SPAZUK PLAYS WITH FIRE
Molly Hamill
I ran down the streets of Boston’s SOWA district on a chilly night in early April, heading to the opening reception of “Spazuk: Hubris, Beauty & Greed.” The Adelson Gallery on Harrison Avenue was buzzing, but the work on the walls immediately commanded my attention more than the colorful, well-coiffed crowd.
Elegant clouds of black carbon soot billowed on the canvases and images emerged: butterflies, birds and bunnies; skulls, flowers and gas masks. The pieces … an alarm. Steve Spazuk paints with fire. Well, not fire per se but rather the potent pollution produced as it burns. He says the idea came to him in a dream 16 years ago.
“I had a dream one night where I was looking at a painting or a drawing, it was a landscape, and I knew in my dream that this work was done with a flame, with a candle,” he explained. “I knew it was done with soot. That next morning, I thought: ‘It must work. I will have to try it later.’ I made an attempt that very evening. Sure enough — the first paper I put the flame on caught fire. I soon realized I had to use a cardboard paper, one that was thicker and more coated than mat paper. It was then I immediately knew it would work.”

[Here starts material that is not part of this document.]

PBEsol gives a (110) film of Au3CuIn2 (about 8 Å thick) a lattice constant a of 4.979 Å, a lattice constant b of 8.572 Å, a mean distance to the nearest neighbour of 2.764 Å and a height between the outermost atoms of 5.350 Å. PBEsol gives a NbVCN(11-20) slab (P3m1) (5.8 Å thick layer) a surface energy of 2.90 J/m². PBE predicts that Te_{P} in InGaP2 (C2/m) (site fraction 1/18) has a lattice constant a of 6.622 Å, a lattice constant b of 3.794 Å, a lattice constant c of 6.635 Å, a mean distance from the doped site to its 6 nearest neighbours of 2.892 Å and a change in volume per atom of 2.352 %. HSEsol predicts that a sheet of WMoS4 (Pmmn) (2 layers) has an ionization energy of 5.82 eV. PBE gives MgCdHg3ZnTe6 (P1) a calculated band gap of 0.32 eV. PBEsol predicts that L12 PtFe3 (Pm-3m) has a volume of 12.4 Å³ per atom. When it is measured, the volume is 14.49 Å³/atom (diffraction). PBE gives B_{C} in Ca2Si3C (R32) (site fraction 1/4) a lattice constant a of 8.392 Å, a lattice constant c of 10.69 Å, a mean distance from the doped site to its 3 nearest neighbours of 2.089 Å and a change in volume per atom of 0.971 %. HSE06@PBE gives the (11-20) surface of CsSbF6 (R-3) (11.3 Å film) an ionization energy of 11.31 eV. HSE06 gives Bi substituting for S in In4TeSe2S (P3m1) (1 in 4) a calculated widest gap near the Fermi level of 0.434 eV and a calculated gap between filled and empty levels of 0.000 eV. PBE predicts that an AlGaN2(010) slab (Cm) (7.9 Å thick layer) has a calculated smallest direct gap of 2.098 eV. LDA predicts that Ga3InAs4 (P-4m2) has a lattice constant a of 4.048 Å and a lattice constant c of 11.46 Å. PBEsol predicts that V_{Si}⁰ (site 1 of 8) in PtTiSi2 (Pm) (simulation box of 32 atoms) has a density of states within about 0.4 eV of the Fermi level of 0.659 states/eV per atom. PET-OMat-S (machine-learned potential) predicts that MoWSb2 (P-6m2) has a shear modulus (Hill average) of 73.57 GPa, a Young's modulus (Hill average) of 188.8 GPa, an elastic constant C11 of 187.2 GPa, an elastic constant C12 of 91.35 GPa, an elastic constant C13 of 128.2 GPa and an elastic constant C33 of 298.2 GPa. PBE gives Na_{Mg} in AlGaMgO4 (Imma) (site fraction 1/4) a net spin moment of the cell of 0.999 μB and a largest spin moment on one atom of 0.185 μB. HSE06@PBE predicts that WO2Cl2 (tungsten dioxydichloride) (Pmc2_1) has a calculated band gap of 3.27 eV. When WO2Cl2 (Cc) is measured, the band gap is 2.8 eV (UV-vis diffuse reflectance). LDA gives a sheet of MoNbSe4 (Cm) (layer number N = 1) (remark: doubtful: it includes the strain energy of another functional's geometry) a formation energy of -0.73 eV per atom. SevenNet-l3i5 (machine-learned potential) predicts that Cd5ZnSe3Te3 (Cm) has a bulk modulus of 39 GPa. SevenNet-l3i5 (machine-learned potential) gives a monoclinic cobalt monogermanide(100) slab (5.7 Å thick layer) a surface energy of 1.58 J/m². LDA predicts that BiSbSeTe2 (Cm) (remark: doubtful: it includes the strain energy of another functional's geometry) has a formation energy of -0.21 eV per atom. PBEsol gives a Pb2SSe(11-20) slab (R-3m) (8.5 Å thick layer) a mean distance to the nearest neighbour of 2.761 Å, a distance between the film's outermost nuclei of 6.295 Å and a shortest distance between two atoms of 2.726 Å. HSE06 gives a sheet of GeSb2Se2Te2 (R3m) (layer number N = 1) a calculated smallest direct gap of 0.489 eV. PBE gives μ-Fe7Ta6 a magnetic moment of 0.68 μB per atom. PBEsol gives Ge2Si (C2/m) a lattice constant a of 13.12 Å, a lattice constant b of 3.963 Å, a lattice constant c of 5.594 Å and a β of the conventional cell of 115.2 °. PET-OMat-S+D3(BJ) (machine-learned potential) gives a sheet of WSeTe (P-3m1) (layer number N = 1) a cleavage energy of 0.59 J/m². PBEsol predicts that YAl4N5 (C2/m) has a volume of 9.7 Å³ per atom. LAK predicts that perovskite MgGeO3 (Pnma) has a calculated band gap of 4.19 eV. Experiment gives MgGeO3 (Pbca) an optical gap of 5.68 eV (polycrystal, 295 K, diffuse reflectance). PBE gives Pt3IrSi4 (Pm) a formation energy of -0.70 eV per atom. PBE predicts that rhombohedral FeF3 (R-3c) (under +1.5% of biaxial strain in the (0001) plane) has a largest spin moment on one atom of 3.818 μB. Experimentally, unstrained FeF3 (rhombohedral, R-3c) has an ordered moment of 4.45 μB (for Fe, neutron diffraction). PBEsol predicts that a Zn2STe(11-20) slab (R3m) (4.0 Å thick layer) has a surface energy of 0.24 J/m². PBEsol predicts that Se_{P} in Al4PAs2Sb (Pmm2) (site fraction 1/4) has a substitution energy of 0.56 eV. LDA predicts that a sheet of β-GaS (P63/mmc) (2 layers) (remark: doubtful) has a hole mass (harmonic mean over directions) of 4.380 m_e. HSE06 predicts that InSbSeTe2 (R3m) has a calculated band gap of 0.45 eV.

The 13 pieces included in this show speak to the devastating effects of carbon in our environment. “Threaten” depicts a small bird precariously perched on a grenade. “I’m preoccupied with the environment,” Spazuk says. “And I’m really noticing that there’s less and less birds coming to our feeding platforms where we live in the south shore of Montreal. So to put a bird on a grenade like that — and he’s holding the pin, ready to take it and fly away — it’s like we’re four seconds before midnight — with the ecology situation, the carbon pollution that we’re doing.”